- _Your instructions_: In the records that come next, find every line with "ESPRESSO". Return those lines.

(Saved entries)

Relaxed structures: BN

A uniaxial stress strained BN along [11-20]. Positive strain is tensile. The atoms and the rest of the lattice relaxed, so that the only stress is the imposed one.

BN (P63mc), -0.8% uniaxial strain along [11-20], relaxed in PBE (Quantum ESPRESSO):
{"group": "Cmc2_1", "cell": {"a": 2.534, "b": 4.429, "c": 4.226}, "sites": [["B", "4a", 0, 0.3333, 0.4973], ["N", "4a", 0, 0.3337, 0.1227]]}

BN (P63mc), -1.6% uniaxial strain along [11-20], relaxed in PBE (Quantum ESPRESSO):
{"group": "Cmc2_1", "cell": {"a": 2.513, "b": 4.434, "c": 4.228}, "sites": [["B", "4a", 0, 0.3332, 0.4972], ["N", "4a", 0, 0.3341, 0.1228]]}

BN (P63mc), -2.4% uniaxial strain along [11-20], relaxed in PBE (Quantum ESPRESSO):
{"group": "Cmc2_1", "cell": {"a": 2.493, "b": 4.439, "c": 4.229}, "sites": [["B", "4a", 0, 0.3332, 0.4972], ["N", "4a", 0, 0.3345, 0.1228]]}

BN (P63mc), -2.4% uniaxial strain along [11-20], other dimensions held, relaxed in PBE (Quantum ESPRESSO):
{"group": "Cmc2_1", "cell": {"a": 2.493, "b": 4.424, "c": 4.224}, "sites": [["B", "4a", 0, 0.3333, 0.4971], ["N", "4a", 0, 0.3344, 0.1229]]}

Relaxed structures from a DFT study of the etch step (*N)2SiF2 + HF(g) + NH3(g) → (*N)SiF3 + *NH + NH3(g) (HF breaking the Si-N back bond, with NH3 as the proton's relay; once the site has reacted with 1 HF; the site also has a dative bond to *NH2) on β-Si3N4(0001) with 6.0 OH and 6.0 NH per nm²

They can include metastable forms, forms that only their symmetry keeps from distorting, and reference structures, such as a clean host or a free molecule. Many lattices were held, and may come from another functional. Learned potentials proposed many of the starting structures, and made any amorphous part.

A slab (3 F, 40 H, 61 N, 8 O and 45 Si atoms), relaxed in r2SCAN+rVV10 with the first 60 atoms held:
157
Lattice="13.1581 0 0 -6.5791 11.3953 0 0 0 25" pbc="T T F"
H 10.907 0.976 6
H 6.859 1.361 6
H 1.971 1.461 6
H 4.328 4.775 6
H 0.28 5.159 6
H 8.55 5.26 6
H -2.251 8.573 6
H 6.859 8.958 6
H 1.971 9.058 6
H 4.546 1.866 6.36
H -0.657 2.727 6.36
H 9.269 3.005 6.359
H -2.033 5.664 6.36
H 5.922 6.525 6.36
H 2.689 6.803 6.359
H 4.546 9.463 6.36
H -0.657 10.323 6.36
H -3.89 10.602 6.359
N 8.772 0 7.197
Si 10.487 0.212 7.197
Si 7.731 1.379 7.197
Si 1.52 2.207 7.197
N -0.203 2.392 7.197
N 4.609 2.426 7.197
N 8.752 2.779 7.197
N 2.193 3.798 7.197
Si 3.908 4.011 7.197
Si 1.152 5.177 7.197
Si 8.099 6.006 7.197
N -1.97 6.225 7.197
N 6.376 6.191 7.197
N 2.173 6.577 7.197
N -4.386 7.597 7.197
Si -2.672 7.809 7.197
Si 7.731 8.975 7.197
Si 1.52 9.804 7.197
N -0.203 9.989 7.197
N 4.609 10.023 7.197
N -4.406 10.375 7.197
N 4.386 0 8.649
N 10.985 1.02 8.649
N 1.97 1.372 8.649
N 6.783 1.406 8.649
Si 5.059 1.591 8.649
Si -1.152 2.42 8.649
Si 9.251 3.586 8.649
N -2.193 3.799 8.649
N 4.406 4.818 8.649
N 0.203 5.205 8.649
N 8.549 5.171 8.649
Si -1.52 5.389 8.649
Si 5.427 6.218 8.649
Si 2.672 7.384 8.649
N 4.386 7.597 8.649
N -2.173 8.617 8.649
N 1.97 8.969 8.649
N 6.782 9.003 8.649
Si 5.059 9.188 8.649
Si -1.152 10.017 8.649
Si -3.908 11.183 8.649
Si 10.491 0.193 10.089
Si 7.749 1.374 10.086
Si 1.511 2.187 10.148
N -0.22 2.402 10.09
N 4.622 2.418 10.093
N 8.765 2.784 10.092
N 2.193 3.783 10.129
Si 3.908 4.001 10.094
Si 1.165 5.173 10.096
Si 8.083 6.012 10.094
N -1.947 6.217 10.101
N 6.361 6.191 10.093
N 2.176 6.584 10.097
N -4.377 7.595 10.115
Si -2.66 7.802 10.1
Si 7.744 8.984 10.099
Si 1.499 9.793 10.103
N -0.223 9.997 10.1
N 4.62 10.01 10.1
N -4.397 10.394 10.107
N 2.2 11.38 10.114
N 10.963 1.024 11.544
N 6.818 1.389 11.531
Si 5.104 1.607 11.55
Si -1.211 2.432 11.486
Si 9.227 3.609 11.549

- _Response box_:
BN (P63mc), -0.8% uniaxial strain along [11-20], relaxed in PBE (Quantum ESPRESSO):
BN (P63mc), -1.6% uniaxial strain along [11-20], relaxed in PBE (Quantum ESPRESSO):
BN (P63mc), -2.4% uniaxial strain along [11-20], relaxed in PBE (Quantum ESPRESSO):
BN (P63mc), -2.4% uniaxial strain along [11-20], other dimensions held, relaxed in PBE (Quantum ESPRESSO):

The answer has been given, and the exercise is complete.